Solve 2nd Order Diff Eq: y''=sin(3t)+4e^t, y(0)=1, y'(1)=0

[Dissonance in E]

Homework Statement

find a general solution to the eq:
y''=sin(3t)+4e^t

Find a particular solution that satisfies
y(0) = 1
y'(1) = 0

Homework Equations

The Attempt at a Solution

ive figured the general solution to be
y(x)= -sin(3t)/9 + 4e^t + c + d
And thus
y'(x) = -cos(3t)/3 + 4e^t +c + d

I know the solution is the general solution + the specific values for c & d.

so we get 2 equations

-sin(3(0))/9 +4e^0 +c +d = 1
4+c+d=1
c+d=-3

-cos(3(1))/3 +4e^1 +c +d = 0
-cos(3)/3 + 4e +c +d =0
c+d = cos(3)/3 -4e

now what? if I try substituting values for c & d i end up eliminating both the c and d terms
eg: c = -3 -d
(-3 -d ) + d = cos(3)/3 -4e
-3 = cos(3)/3 -4e ?

 

[Mark44]

Instead of the way you chose, I would just integrate twice to get y(t).

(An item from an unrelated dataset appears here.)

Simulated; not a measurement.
{"material": "amorphous SiO₂/largely crystalline HfO₂ with an oxide layer of 50% Ta and 50% Tl", "family": "dipole layers between amorphous silica and largely crystalline hafnia", "design": {"dopant": "Tl", "codopant": "Ta", "share": 50}, "added_cations_1e14_per_cm2": {"Ta": 3.63, "Tl": 3.63}, "method": "Learned potentials made this structure. NEP89 quenched the two films, and PET-MAD relaxed them, and then, with every mass set to 25 u, melted the middle of the stack at 5000 K, held it at 3200 K for 4.5 ps, cooled it to 1400 K in 9 ps and then to 100 K, and relaxed it. r²SCAN at 500 eV (PAW, Γ point, dipole correction) then relaxed it for up to 12 steps, towards 0.12 eV/Å. Atoms tagged 0 stayed where the potentials put them, and those tagged 2 moved as one body. The undoped stacks' and crystalline oxides' values were calculated beforehand in the DFT code, with the same PAW files. A threshold shift is the vacuum step of a blank, which is the same stack with a layer of HfO₂, less this stack's.", "check_against_measurements": "This method missed its check: for six elements, differences between mean shifts were 0.32 V off, where 0.25 was allowed and predicting no change gives 0.44. That supports a large change's direction, and not its size. The other quantities are unchecked. No measured shift was compared for Tl.", "limits": "There is no silicon channel, gate metal or fixed charge, and the layer was put at the interface by hand. The potentials have no explicit long-range electrostatics. PET-MAD's energies favour large dipoles more than r²SCAN's do, so it probably exaggerates differences between layers. The slab's free faces can set its gap. The melt's height is fixed by an assumed volume for each oxide, which the added thickness mostly repeats.", "note": "This is one small glass. Its step scatters from glass to glass by 0.6 to 1.2 V, depending on the layer, so only the mean of many is a prediction. A state's shares are as the DFT code divides it among the atoms, and another division would give other shares.", "zero_of_the_shifts": "The blank only adds HfO₂ to HfO₂, which should shift nothing, yet its vacuum step lies 0.26 ± 0.05 V from that of the stack with no layer, for an unknown cause. So the zero of these shifts is unsure by about that much, and those from the blank were mostly more negative than the measured ones.", "threshold_shift_of_all_cells_V": {"mean": -0.627, "standard_error": 0.073, "cells": 128, "mean_from_the_stack_with_no_layer": -0.362}, "r2SCAN": {"vacuum_step_hafnia_less_silica_eV": -1.569, "slab_gap_eV": 3.027, "highest_filled_state_shares": {"Si": 0.03, "O": 0.64, "Hf": 0.0, "Tl": 0.32, "Ta": 0.01}, "lowest_empty_state_shares": {"Si": 0.01, "O": 0.38, "Hf": 0.05, "Tl": 0.05, "Ta": 0.5}, "threshold_shift_V": -0.037, "largest_force_left_eV_per_angstrom": 0.104, "dopants": {"Ta": {"effective_coordination_number": 4.37, "oxygen_bond_angstrom": 1.895, "share_of_its_oxygens_on_Si": 0.38, "share_of_its_oxygens_on_Hf": 0.44}, "Tl": {"effective_coordination_number": 3.73, "oxygen_bond_angstrom": 2.642, "share_of_its_oxygens_on_Si": 0.4, "share_of_its_oxygens_on_Hf": 0.53}}, "Si_O_Si_bridges": 43, "oxygens_on_one_Si": 10, "O_O_bonds": 0}, "structure_from_the_learned_potentials": {"cell_angstrom": [10.5, 10.5, 30.0], "elements": "Si Si O O Si O O Si O Si Si Si O O O O Si Si O O O O Si O O O O O Si O Si O O O O O Si O Si O Si O O O O O O O O O Si O Si Si Si Si O Si O O O O O Si Si O O O O O O Si O Hf O Hf O O O O O O O O O Hf O Hf Hf O O O O O O Hf Hf O Hf Hf O O O O O O Hf Hf O Hf Hf Hf O O Hf O Hf O O Hf O Hf O O Hf Hf O Hf O O O O O O Hf O O O O Hf O Hf O O Tl Ta Ta Ta O O O O O O Tl O Ta O Tl Tl O O O O", "tags": "01100001000110100010110101011010010101101011100000010111000111101101010122212111112121121221121211112112222111212221222222221211222111221122111111111111111111111111", "positions_angstrom": [[4.136, 7.156, 6.619], [7.424, 9.576, 12.27], [8.3, 2.13, 13.956], [8.192, 3.64, 8.937], [0.783, 10.255, 6.271], [3.46, 0.611, 9.303], [5.888, 6.121, 8.837], [3.985, 6.286, 11.928], [10.328, 5.417, 8.215], [1.398, 2.364, 6.764], [1.23, 7.497, 6.19], [7.103, 2.938, 13.152], [7.826, 8.165, 11.504], [1.045, 3.868, 6.34], [2.7, 2.844, 10.435], [9.166, 0.664, 9.136], [3.33, 0.616, 7.695], [4.938, 7.411, 9.234], [7.666, 3.336, 11.678], [4.761, 0.127, 7.156], [5.837, 1.895, 12.997], [8.712, 4.635, 16.065], [5.347, 4.935, 7.815], [3.677, 0.778, 11.784], [4.253, 4.158, 8.724], [6.289, 10.434, 11.391], [7.31, 9.97, 7.372], [1.247, 6.35, 10.186], [8.985, 7.122, 11.055], [4.71, 5.647, 6.499], [8.645, 3.903, 10.49], [0.608, 2.029, 8.145], [0.932, 1.259, 5.635], [1.073, 0.851, 10.49], [3.703, 7.352, 8.177], [4.144, 4.783, 11.303], [5.804, 9.42, 7.44], [5.259, 2.42, 10.516], [10.143, 5.21, 16.598], [8.168, 1.87, 6.99], [10.419, 1.631, 9.583], [9.794, 10.191, 6.867], [6.886, 9.253, 13.74], [8.793, 0.018, 12.442], [2.464, 6.654, 12.431], [0.265, 6.257, 5.746], [1.03, 7.616, 7.819], [5.348, 8.243, 6.372], [2.071, 10.156, 7.289], [5.714, 8.797, 8.944], [7.937, 3.423, 7.363], [9.952, 2.899, 10.49], [8.584, 0.428, 7.614], [2.653, 1.218, 10.553], [4.134, 3.585, 10.224], [0.997, 6.149, 11.808], [6.418, 3.913, 7.187], [10.377, 4.962, 6.653], [2.784, 7.264, 5.762], [4.48, 7.332, 10.784], [10.236, 7.207, 12.116], [0.621, 4.728, 12.326], [9.462, 10.453, 15.104], [0.256, 6.779, 8.984], [5.289, 1.202, 11.629], [8.66, 5.517, 10.812], [2.973, 2.084, 7.066], [9.51, 7.611, 9.584], [0.846, 8.879, 5.419], [0.411, 6.098, 15.422], [8.918, 4.305, 6.408], [9.318, 0.857, 13.736], [3.495, 0.377, 24.516], [10.115, 7.374, 23.053], [5.981, 2.125, 22.753], [8.223, 5.482, 20.546], [5.979, 5.624, 22.76], [4.325, 7.389, 20.924], [5.008, 2.048, 18.916], [5.177, 0.54, 16.931], [4.396, 5.868, 18.856], [9.729, 6.183, 17.85], [0.73, 9.123, 22.761], [1.658, 7.661, 17.368], [0.728, 5.625, 22.766], [0.37, 7.329, 19.062], [2.169, 3.667, 20.696], [2.202, 2.125, 24.145], [5.724, 0.132, 18.851], [8.744, 3.873, 24.522], [8.704, 2.13, 22.557], [6.951, 8.924, 18.778], [9.8, 0.204, 20.934], [3.457, 2.132, 22.561], [0.645, 0.248, 17.226], [10.115, 3.874, 23.05], [3.603, 2.245, 20.346], [6.077, 3.233, 16.834], [0.918, 3.711, 19.119], [8.534, 2.334, 20.383], [5.98, 9.124, 22.758], [10.305, 2.012, 19.209], [7.338, 3.822, 20.967], [3.456, 9.122, 22.564], [3.493, 3.874, 24.519], [8.702, 5.624, 22.565], [2.201, 5.623, 24.15], [3.312, 9.304, 20.521], [1.532, 5.754, 19.497], [8.337, 9.099, 20.364], [2.201, 9.123, 24.148], [0.53, 0.118, 19.291], [8.744, 0.377, 24.512], [8.742, 7.374, 24.523], [7.45, 9.123, 24.146], [9.721, 7.26, 20.768], [10.118, 0.375, 23.044], [6.302, 3.873, 24.571], [3.452, 5.624, 22.563], [7.452, 2.125, 24.142], [3.492, 7.374, 24.518], [4.868, 0.375, 23.047], [6.305, 0.376, 24.571], [1.052, 3.873, 24.577], [3.354, 5.426, 20.449], [7.45, 5.623, 24.148], [6.475, 4.165, 13.998], [4.147, 2.32, 16.99], [1.055, 0.375, 24.571], [1.052, 7.376, 24.581], [6.302, 7.375, 24.574], [2.275, 0.612, 20.198], [7.454, 0.617, 19.954], [9.668, 9.088, 18.856], [4.864, 3.874, 23.046], [8.704, 9.12, 22.563], [2.672, 2.734, 18.398], [1.554, 8.758, 19.855], [0.73, 2.126, 22.758], [4.865, 7.372, 23.047], [0.416, 1.311, 13.817], [5.697, 7.309, 19.303], [7.129, 7.338, 20.788], [9.891, 4.107, 20.697], [2.108, 3.304, 13.336], [1.869, 7.296, 15.638], [5.086, 5.212, 14.89], [1.107, 0.329, 15.445], [8.199, 3.408, 18.565], [4.731, 0.329, 20.846], [6.185, 5.904, 16.201], [1.649, 9.07, 14.912], [4.898, 6.269, 13.259], [4.632, 3.93, 20.957], [4.701, 9.697, 14.658], [4.008, 3.851, 15.544], [7.284, 4.5, 17.348], [0.621, 4.084, 17.144], [8.27, 8.032, 15.305], [8.118, 1.068, 16.876], [7.098, 5.821, 18.765], [4.431, 9.018, 18.893], [3.508, 6.531, 15.433], [2.664, 1.284, 15.715]]}, "structure_after_r2SCAN": {"cell_angstrom": [10.5, 10.5, 30.0], "elements": "Si Si O O Si O O Si O Si Si Si O O O O Si Si O O O O Si O O O O O Si O Si O O O O O Si O Si O Si O O O O O O O O O Si O Si Si Si Si O Si O O O O O Si Si O O O O O O Si O Hf O Hf O O O O O O O O O Hf O Hf Hf O O O O O O Hf Hf O Hf Hf O O O O O O Hf Hf O Hf Hf Hf O O Hf O Hf O O Hf O Hf O O Hf Hf O Hf O O O O O O Hf O O O O Hf O Hf O O Tl Ta Ta Ta O O O O O O Tl O Ta O Tl Tl O O O O", "tags": "01100001000110100010110101011010010101101011100000010111000111101101010122212111112121121221121211112112222111212221222222221211222111221122111111111111111111111111", "positions_angstrom": [[4.136, 7.156, 6.619], [7.364, 9.593, 12.136], [8.285, 2.082, 13.881], [8.192, 3.64, 8.937], [0.783, 10.255, 6.271], [3.46, 0.611, 9.303], [5.888, 6.121, 8.837], [3.922, 6.302, 11.902], [10.328, 5.417, 8.215], [1.398, 2.364, 6.764], [1.23, 7.497, 6.19], [7.09, 2.902, 13.087], [7.754, 8.153, 11.416], [1.045, 3.868, 6.34], [2.647, 2.827, 10.388], [9.166, 0.664, 9.136], [3.33, 0.616, 7.695], [4.938, 7.411, 9.234], [7.658, 3.301, 11.624], [4.761, 0.127, 7.156], [5.835, 1.845, 12.962], [8.684, 4.574, 15.734], [5.347, 4.935, 7.815], [3.643, 0.777, 11.775], [4.253, 4.158, 8.724], [6.229, 10.445, 11.268], [7.31, 9.97, 7.372], [1.241, 6.377, 10.195], [8.94, 7.127, 11.007], [4.71, 5.647, 6.499], [8.655, 3.899, 10.479], [0.608, 2.029, 8.145], [0.932, 1.259, 5.635], [1.054, 0.815, 10.475], [3.703, 7.352, 8.177], [4.014, 4.801, 11.28], [5.804, 9.42, 7.44], [5.208, 2.458, 10.528], [10.119, 5.117, 16.287], [8.168, 1.87, 6.99], [10.419, 1.624, 9.577], [9.794, 10.191, 6.867], [6.849, 9.304, 13.617], [8.737, 0.026, 12.267], [2.41, 6.68, 12.462], [0.265, 6.257, 5.746], [1.03, 7.616, 7.819], [5.348, 8.243, 6.372], [2.071, 10.156, 7.289], [5.714, 8.797, 8.944], [7.937, 3.423, 7.363], [9.968, 2.901, 10.479], [8.584, 0.428, 7.614], [2.625, 1.202, 10.539], [4.069, 3.595, 10.213], [0.941, 6.187, 11.804], [6.418, 3.913, 7.187], [10.377, 4.962, 6.653], [2.784, 7.264, 5.762], [4.427, 7.346, 10.769], [10.182, 7.25, 12.08], [0.535, 4.773, 12.31], [9.455, 10.356, 14.903], [0.256, 6.779, 8.984], [5.246, 1.204, 11.592], [8.638, 5.516, 10.796], [2.973, 2.084, 7.066], [9.49, 7.604, 9.547], [0.846, 8.879, 5.419], [0.417, 6.011, 15.146], [8.918, 4.305, 6.408], [9.288, 0.81, 13.58], [3.39, 0.308, 24.234], [10.01, 7.305, 22.77], [5.876, 2.056, 22.47], [8.144, 5.402, 20.273], [5.874, 5.555, 22.478], [4.24, 7.32, 20.639], [4.931, 1.98, 18.649], [5.212, 0.528, 16.656], [4.328, 5.796, 18.58], [9.674, 6.052, 17.566], [0.625, 9.054, 22.478], [1.535, 7.63, 17.083], [0.622, 5.556, 22.484], [0.293, 7.26, 18.77], [2.07, 3.592, 20.405], [2.097, 2.056, 23.862], [5.663, 0.073, 18.591], [8.638, 3.804, 24.239], [8.599, 2.061, 22.275], [6.884, 8.859, 18.498], [9.711, 0.121, 20.657], [3.352, 2.063, 22.278], [0.639, 0.182, 16.982], [10.01, 3.806, 22.767], [3.509, 2.176, 20.066], [6.014, 3.305, 16.604], [0.826, 3.641, 18.834], [8.454, 2.267, 20.112], [5.875, 9.055, 22.475], [10.23, 1.934, 18.947], [7.246, 3.746, 20.678], [3.35, 9.054, 22.282], [3.388, 3.805, 24.237], [8.596, 5.554, 22.282], [2.096, 5.554, 23.867], [3.234, 9.23, 20.231], [1.449, 5.684, 19.208], [8.263, 9.015, 20.077], [2.096, 9.054, 23.866], [0.454, 0.044, 19.024], [8.639, 0.308, 24.229], [8.637, 7.305, 24.24], [7.345, 9.054, 23.863], [9.63, 7.191, 20.476], [10.013, 0.306, 22.762], [6.197, 3.804, 24.288], [3.347, 5.554, 22.28], [7.347, 2.056, 23.859], [3.387, 7.304, 24.235], [4.763, 0.306, 22.764], [6.2, 0.307, 24.288], [0.947, 3.804, 24.294], [3.266, 5.36, 20.16], [7.345, 5.554, 23.865], [6.454, 4.144, 13.892], [4.093, 2.284, 16.737], [0.95, 0.306, 24.288], [0.947, 7.307, 24.298], [6.197, 7.306, 24.291], [2.194, 0.531, 19.922], [7.374, 0.552, 19.688], [9.592, 9.014, 18.564], [4.759, 3.805, 22.763], [8.599, 9.052, 22.28], [2.598, 2.673, 18.126], [1.473, 8.672, 19.588], [0.625, 2.057, 22.475], [4.76, 7.303, 22.764], [0.38, 1.265, 13.621], [5.624, 7.247, 19.022], [7.032, 7.278, 20.523], [9.807, 4.027, 20.448], [2.021, 3.284, 13.227], [1.849, 7.235, 15.371], [5.065, 5.188, 14.79], [1.1, 0.254, 15.201], [8.196, 3.405, 18.304], [4.642, 0.261, 20.575], [6.183, 5.968, 16.04], [1.627, 9.012, 14.642], [4.896, 6.27, 13.185], [4.532, 3.862, 20.674], [4.686, 9.566, 14.636], [3.918, 3.832, 15.35], [7.298, 4.507, 17.079], [0.561, 3.956, 16.83], [8.294, 7.894, 14.966], [8.083, 1.04, 16.622], [7.05, 5.779, 18.52], [4.357, 8.966, 18.603], [3.513, 6.499, 15.332], [2.675, 1.192, 15.489]]}, "run_times": ["melt and quench of 2 cells with the learned potential PET-MAD, 64 runs (164 atoms): 2,117 to 5,622 s each on 4 vCPUs (AMD EPYC, Intel Xeon).", "r²SCAN relaxation, 128 runs (164 atoms): 115 to 777 s each on 16 vCPUs (AMD EPYC, Intel Xeon).", "HSE06 single point, 4 runs (164 atoms): 643 to 810 s each on 16 vCPUs (AMD EPYC)."]}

You have y''(t) = sin(3t) + 4e^t
Integrate once to get y'(t) = -(1/3)cos(3t) + 4e^t + C
Use the fact that y'(1) = 0 to solve for C.
Now integrate y'(t) to get y(t), remembering to add a different constant of integration, say D. Use the initial condition y(0) = 0 to solve for D.